# What is expected
Locate, in the data below, the line that contains "A: The calculated minimum" and the line that contains "A: The volume is 41.3 Å³ per atom."; reproduce exactly those two lines and every line between them, nothing more.
**********
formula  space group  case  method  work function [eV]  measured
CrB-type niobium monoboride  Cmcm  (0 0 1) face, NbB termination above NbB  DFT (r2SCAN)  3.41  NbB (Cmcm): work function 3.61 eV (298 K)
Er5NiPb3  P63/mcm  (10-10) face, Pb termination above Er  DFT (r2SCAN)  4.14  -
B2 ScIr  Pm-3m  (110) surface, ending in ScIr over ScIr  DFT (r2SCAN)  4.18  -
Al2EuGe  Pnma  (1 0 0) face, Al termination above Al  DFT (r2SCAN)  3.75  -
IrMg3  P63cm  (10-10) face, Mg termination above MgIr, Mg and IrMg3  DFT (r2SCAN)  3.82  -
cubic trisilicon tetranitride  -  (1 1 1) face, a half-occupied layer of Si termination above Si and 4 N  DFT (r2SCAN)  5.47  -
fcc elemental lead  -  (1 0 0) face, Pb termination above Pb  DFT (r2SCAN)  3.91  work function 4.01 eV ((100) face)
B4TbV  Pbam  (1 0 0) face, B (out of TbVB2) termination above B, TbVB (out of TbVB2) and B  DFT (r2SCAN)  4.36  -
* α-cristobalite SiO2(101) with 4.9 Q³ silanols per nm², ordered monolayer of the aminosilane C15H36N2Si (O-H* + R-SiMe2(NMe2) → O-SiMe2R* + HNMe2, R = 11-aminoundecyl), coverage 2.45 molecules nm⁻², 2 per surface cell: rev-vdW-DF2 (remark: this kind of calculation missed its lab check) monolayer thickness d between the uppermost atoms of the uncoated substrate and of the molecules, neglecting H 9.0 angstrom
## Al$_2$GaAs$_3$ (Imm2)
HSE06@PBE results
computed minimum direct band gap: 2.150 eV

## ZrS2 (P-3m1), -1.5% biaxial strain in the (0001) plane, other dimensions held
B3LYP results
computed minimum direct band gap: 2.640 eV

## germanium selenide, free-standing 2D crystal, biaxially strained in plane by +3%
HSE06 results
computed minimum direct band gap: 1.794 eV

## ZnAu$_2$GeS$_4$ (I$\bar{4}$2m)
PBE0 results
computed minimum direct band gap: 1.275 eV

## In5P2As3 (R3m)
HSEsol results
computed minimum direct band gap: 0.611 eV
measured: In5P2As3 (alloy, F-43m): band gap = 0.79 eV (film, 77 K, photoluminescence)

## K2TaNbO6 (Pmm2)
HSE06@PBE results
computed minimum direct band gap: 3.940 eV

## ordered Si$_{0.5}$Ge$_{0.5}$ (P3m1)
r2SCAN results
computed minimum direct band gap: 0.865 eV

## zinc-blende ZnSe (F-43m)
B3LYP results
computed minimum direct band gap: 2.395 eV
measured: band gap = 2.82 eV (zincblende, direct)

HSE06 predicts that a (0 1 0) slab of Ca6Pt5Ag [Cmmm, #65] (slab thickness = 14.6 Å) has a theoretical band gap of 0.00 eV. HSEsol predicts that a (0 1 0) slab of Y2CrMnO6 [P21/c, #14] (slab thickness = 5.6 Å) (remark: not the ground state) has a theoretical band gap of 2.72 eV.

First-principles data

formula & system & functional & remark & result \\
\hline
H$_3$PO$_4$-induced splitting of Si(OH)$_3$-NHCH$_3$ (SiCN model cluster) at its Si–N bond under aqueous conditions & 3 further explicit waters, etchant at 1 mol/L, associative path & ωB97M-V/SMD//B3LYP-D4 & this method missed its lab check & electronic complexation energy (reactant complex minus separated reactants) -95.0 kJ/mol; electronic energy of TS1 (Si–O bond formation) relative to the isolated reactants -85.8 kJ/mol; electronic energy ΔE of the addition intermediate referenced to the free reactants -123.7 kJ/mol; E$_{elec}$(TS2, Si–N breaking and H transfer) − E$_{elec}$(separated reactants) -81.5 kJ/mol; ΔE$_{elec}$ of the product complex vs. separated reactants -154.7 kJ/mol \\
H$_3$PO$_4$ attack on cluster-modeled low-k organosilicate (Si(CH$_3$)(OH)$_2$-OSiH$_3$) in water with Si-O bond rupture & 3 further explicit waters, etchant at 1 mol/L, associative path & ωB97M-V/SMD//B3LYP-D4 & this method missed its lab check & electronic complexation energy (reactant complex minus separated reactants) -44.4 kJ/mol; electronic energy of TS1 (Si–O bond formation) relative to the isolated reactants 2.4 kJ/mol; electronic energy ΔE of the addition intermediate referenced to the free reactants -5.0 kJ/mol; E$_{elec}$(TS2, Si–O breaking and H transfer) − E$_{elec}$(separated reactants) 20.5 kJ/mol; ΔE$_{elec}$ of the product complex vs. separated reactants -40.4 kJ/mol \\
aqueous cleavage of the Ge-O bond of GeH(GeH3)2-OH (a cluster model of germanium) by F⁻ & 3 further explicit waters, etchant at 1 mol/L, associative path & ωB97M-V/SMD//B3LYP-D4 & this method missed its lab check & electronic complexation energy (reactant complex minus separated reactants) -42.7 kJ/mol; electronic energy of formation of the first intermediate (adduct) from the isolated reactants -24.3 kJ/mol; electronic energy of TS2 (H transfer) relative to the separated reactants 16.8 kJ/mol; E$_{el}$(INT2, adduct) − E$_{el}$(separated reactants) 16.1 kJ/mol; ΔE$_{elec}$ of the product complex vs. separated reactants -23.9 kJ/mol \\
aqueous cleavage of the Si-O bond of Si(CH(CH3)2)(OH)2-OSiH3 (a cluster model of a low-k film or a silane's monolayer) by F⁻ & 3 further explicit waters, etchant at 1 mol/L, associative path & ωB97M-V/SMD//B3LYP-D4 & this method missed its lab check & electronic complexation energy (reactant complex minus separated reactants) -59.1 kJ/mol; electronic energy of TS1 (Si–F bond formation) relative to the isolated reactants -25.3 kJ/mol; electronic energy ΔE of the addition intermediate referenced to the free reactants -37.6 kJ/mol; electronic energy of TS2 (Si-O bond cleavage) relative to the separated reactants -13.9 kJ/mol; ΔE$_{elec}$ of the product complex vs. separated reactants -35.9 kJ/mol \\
**********
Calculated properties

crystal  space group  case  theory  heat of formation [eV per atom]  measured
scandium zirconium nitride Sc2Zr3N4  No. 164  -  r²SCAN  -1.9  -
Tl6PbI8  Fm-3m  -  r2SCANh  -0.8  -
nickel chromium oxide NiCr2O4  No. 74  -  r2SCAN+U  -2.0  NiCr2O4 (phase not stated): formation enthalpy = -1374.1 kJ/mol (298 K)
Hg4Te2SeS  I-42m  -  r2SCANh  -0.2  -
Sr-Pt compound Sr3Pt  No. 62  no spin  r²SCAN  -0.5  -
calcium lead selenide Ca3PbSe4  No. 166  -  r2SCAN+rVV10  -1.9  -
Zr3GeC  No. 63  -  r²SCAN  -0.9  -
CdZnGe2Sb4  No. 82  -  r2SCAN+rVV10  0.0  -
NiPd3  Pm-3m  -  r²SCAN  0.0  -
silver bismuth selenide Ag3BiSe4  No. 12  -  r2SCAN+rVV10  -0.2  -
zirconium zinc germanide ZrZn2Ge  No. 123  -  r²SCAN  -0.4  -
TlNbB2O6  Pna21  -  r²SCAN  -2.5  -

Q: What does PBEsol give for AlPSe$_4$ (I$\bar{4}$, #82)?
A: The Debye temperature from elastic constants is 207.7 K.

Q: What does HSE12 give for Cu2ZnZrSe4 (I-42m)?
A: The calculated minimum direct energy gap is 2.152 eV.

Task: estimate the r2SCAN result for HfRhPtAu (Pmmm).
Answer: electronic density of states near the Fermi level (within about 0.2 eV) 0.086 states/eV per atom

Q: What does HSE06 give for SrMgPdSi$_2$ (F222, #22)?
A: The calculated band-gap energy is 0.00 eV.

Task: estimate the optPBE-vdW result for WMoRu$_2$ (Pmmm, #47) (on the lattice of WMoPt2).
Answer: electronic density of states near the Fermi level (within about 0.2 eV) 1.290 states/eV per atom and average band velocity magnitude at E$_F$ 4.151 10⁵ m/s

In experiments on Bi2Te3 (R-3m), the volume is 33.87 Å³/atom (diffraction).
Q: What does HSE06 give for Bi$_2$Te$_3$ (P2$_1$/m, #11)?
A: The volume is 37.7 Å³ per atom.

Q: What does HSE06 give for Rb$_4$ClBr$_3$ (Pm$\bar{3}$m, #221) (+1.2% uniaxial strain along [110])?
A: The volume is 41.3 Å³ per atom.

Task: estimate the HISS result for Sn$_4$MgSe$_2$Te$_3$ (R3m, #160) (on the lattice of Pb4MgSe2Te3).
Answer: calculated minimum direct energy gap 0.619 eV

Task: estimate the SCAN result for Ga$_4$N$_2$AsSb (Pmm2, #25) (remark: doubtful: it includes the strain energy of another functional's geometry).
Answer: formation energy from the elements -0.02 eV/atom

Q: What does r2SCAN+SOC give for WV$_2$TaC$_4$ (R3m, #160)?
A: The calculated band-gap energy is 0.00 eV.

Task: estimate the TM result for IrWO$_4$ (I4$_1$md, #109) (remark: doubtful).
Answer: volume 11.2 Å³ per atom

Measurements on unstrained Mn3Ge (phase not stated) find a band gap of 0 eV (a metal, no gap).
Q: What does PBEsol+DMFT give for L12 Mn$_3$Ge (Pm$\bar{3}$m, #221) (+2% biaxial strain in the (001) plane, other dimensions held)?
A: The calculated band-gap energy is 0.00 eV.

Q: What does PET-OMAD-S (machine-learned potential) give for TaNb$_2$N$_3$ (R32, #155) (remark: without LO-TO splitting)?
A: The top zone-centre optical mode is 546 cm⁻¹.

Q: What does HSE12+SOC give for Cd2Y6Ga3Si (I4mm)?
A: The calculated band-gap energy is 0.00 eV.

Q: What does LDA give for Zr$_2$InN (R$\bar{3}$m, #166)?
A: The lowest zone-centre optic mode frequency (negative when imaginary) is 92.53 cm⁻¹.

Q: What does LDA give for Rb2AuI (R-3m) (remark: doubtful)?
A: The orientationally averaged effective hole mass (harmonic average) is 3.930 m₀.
**********
# Worked solution
A: The calculated minimum direct energy gap is 2.152 eV.

Task: estimate the r2SCAN result for HfRhPtAu (Pmmm).
Answer: electronic density of states near the Fermi level (within about 0.2 eV) 0.086 states/eV per atom

Q: What does HSE06 give for SrMgPdSi$_2$ (F222, #22)?
A: The calculated band-gap energy is 0.00 eV.

Task: estimate the optPBE-vdW result for WMoRu$_2$ (Pmmm, #47) (on the lattice of WMoPt2).
Answer: electronic density of states near the Fermi level (within about 0.2 eV) 1.290 states/eV per atom and average band velocity magnitude at E$_F$ 4.151 10⁵ m/s

In experiments on Bi2Te3 (R-3m), the volume is 33.87 Å³/atom (diffraction).
Q: What does HSE06 give for Bi$_2$Te$_3$ (P2$_1$/m, #11)?
A: The volume is 37.7 Å³ per atom.

Q: What does HSE06 give for Rb$_4$ClBr$_3$ (Pm$\bar{3}$m, #221) (+1.2% uniaxial strain along [110])?
A: The volume is 41.3 Å³ per atom.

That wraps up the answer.